List the four matters on which, according to the editorial about Antioch College, its students and faculty set examples of courage and progressive thinking.

### TEXT SECTION

== Segment start ==

Editorial
The legacy of Antioch College
It’s impossible to imagine Yellow Springs without
Antioch College.
Antioch always dreamed big dreams, and its presence
seemed to make Yellow Springs dream big, too. In 1853 a sleepy little
town found itself the new home of the country’s most famous educator,
Horace Mann, who left his beloved East Coast to pursue his passion of
teaching young people — men and women alike — to think critically,
question the dogmas of the day, and care enough to try to change the world.
Villagers’ own history of bold and innovative
thinking is deeply wedded to Antioch. Much of what’s best about
the village, our high points of expression and creativity — the
Chautauquas of the early 1900s, the Shakespeare festival of the 1950s
— took place at the college. Antioch students and faculty set examples
of courage and progressive thinking on civil rights, feminism, the red
scare of the 1950s and protests against the Vietnam war, to name only
a few. Our most successful businesses, including YSI Incorporated, began
in Antioch College basements as the brainstorms of students.
It’s impossible to imagine Yellow Springs without
Antioch College.
We are stunned by the news that the Antioch University
Board of Trustees will close the college in a year. As one faculty member
said, while everyone knew the college struggled financially, no one thought
it would actually close.
Many, many questions remain unanswered. The trustees
state that their intention is to reinvent the college and reopen it within
five years. It’s not clear how they will raise the money to do so
with a closed campus when they couldn’t do so with one that was
open.

== Segment end ==

### DATASET CONTENT
== Segment start ==

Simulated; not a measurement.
{"formula": "AgGaTe2", "space_group": "I-42d", "property": "relaxed structure and ground state", "method": {"name": "PBE0", "program": "dft", "in_general": "The crystal is relaxed with density functional theory in a plane-wave PAW code, using PBE0, a hybrid functional with a quarter of exact exchange, with spin. DFT starts from a learned potential's guess (PET-MAD or PET-OMat) where that lies near the starting structure, and from the starting structure too where the guess goes far. A few collinear magnetic orders are tried wherever a moment survives, and the relaxation keeps the starting symmetry unless such an order lowers it. All this is at 0 K, for perfectly ordered crystals, without zero-point energy, spin–orbit coupling, a Hubbard U or long-range dispersion forces. Here r²SCAN relaxes each crystal first and searches its magnetic orders. PBE0 then relaxes it again on a coarser k-mesh, and its energy is corrected to the usual mesh by the change that r²SCAN shows between the two. In HSE06, where we tested it, that leaves an error of about 2 meV per atom in an insulator, and up to 20 in a metal. Where both functionals give a crystal no moments and a gap of over 0.15 eV, and r²SCAN shows that the coarser mesh displaces its structure, that is corrected in the same way.", "caveats": ["PBE0 is meant for wide gaps. In our tests, those that it put under 5 eV were 0.5 eV too wide on average, though ZnO's and AgCl's were a little too narrow.", "Spin–orbit coupling, which is left out, may narrow this gap. In our tests on 257 tellurides, pooled over methods from PBE and r²SCAN to hybrids and G₀W₀, it took 0.2 eV off the gap in the median, and up to 0.6."]}, "structure": {"cell": {"a": 6.375, "c": 12.128}, "sites": [["Ag", "4a", 0, 0, 0], ["Ga", "4b", 0, 0, 0.5], ["Te", "8d", 0.2714, 0.25, 0.125]], "relaxed_in": "PBE0", "starting_structure": "a measured one from the Crystallography Open Database", "before_relaxation": {"space_group": "I-42d", "cell": {"a": 6.288, "c": 11.94}, "sites": [["Ag", "4a", 0, 0, 0], ["Ga", "4b", 0, 0, 0.5], ["Te", "8d", 0.26, 0.25, 0.125]]}}, "values": {"volume_Å3_per_atom": 30.81, "density_g_per_cm3": 5.83, "formation_energy_eV_per_atom": -0.415, "band_gap_eV": 1.79, "least_direct_gap_eV": 1.79, "magnetic_order": "none"}, "measured": ["Measured at an unlisted temperature: a = 6.288 Å and c = 11.940 Å (Hahn et al., Zeitschrift für anorganische und allgemeine Chemie, 1953; COD 1509354). The relaxed volume is 4.4% larger. In the measured cell, the relaxed fractional coordinates put every atom within 0.08 Å of its measured place."], "notes_on_the_results": {"notes": ["Relaxed AgGaTe₂: space group I-42d, 8 atoms in the primitive cell, 30.81 Å³ per atom, 5.83 g/cm³", "Neighbours: Ag has 4 Te at 2.80 Å [AgTe₄ tetrahedron, angles 107 to 114°]. Ga has 4 Te at 2.64 Å [GaTe₄ tetrahedron]. Te has 2 Ga at 2.64 Å and 2 Ag at 2.80 Å.", "Formation energy: −0.415 eV per atom, from fcc Ag (space group Fm-3m), α-Ga (space group Cmce) and trigonal Te (space group P3_121).", "Magnetism: no moments. No lower state with moments came from a search in r²SCAN, or from a start with high spins in PBE0.", "r²SCAN had relaxed the crystal to 30.70 Å³ per atom.", "Band gap (PBE0): 1.79 eV, direct, at Γ. Spin–orbit coupling, which is left out, may narrow this gap. In our tests on 257 tellurides, pooled over methods from PBE and r²SCAN to hybrids and G₀W₀, it took 0.2 eV off the gap in the median, and up to 0.6. On this structure r²SCAN's gap is 0.76 eV, and direct. PBE0 is meant for wide gaps. In our tests, those that it put under 5 eV were 0.5 eV too wide on average, though ZnO's and AgCl's were a little too narrow."]}, "run_times": {"this_calculation": ["r²SCAN single point, 5 runs (8 atoms): from 4 s (32 k-points) to 37 s (36 k-points, spin-polarised) on 4 vCPUs, summing to 87 s.", "r²SCAN relaxation (8 atoms, 75 k-points, 4 steps): 29 s on 4 vCPUs (Intel Xeon 6975P-C).", "PBE0 single point, 5 runs (8 atoms): from 28 s (75 k-points) to 90 s (32 k-points, spin-polarised) on 16 vCPUs (AMD EPYC), summing to 4.5 min.", "PBEsol+U single point (8 atoms, 16 k-points, spin-polarised): 6 s on 4 vCPUs (Intel Xeon 6975P-C).", "PBE0 relaxation (8 atoms, 32 k-points, 4 steps): 2.4 min on 16 vCPUs (Intel Xeon).", "r²SCAN single point with band energies, 2 runs (8 atoms, 5×5×5 k-mesh): 7 s (bands at 3 k-points) and 22 s (bands at 61 k-points) on 4 vCPUs (AMD EPYC).", "PBE0 single point with band energies (8 atoms, 75 k-points, bands at 1 k-point): 46 s on 16 vCPUs (AMD EPYC).", "Together these used 2.2 vCPU-hours."]}}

== Segment end ==

### ANSWER TO THE PROBLEM
Civil rights, feminism, the red scare of the 1950s, and protests against the Vietnam war.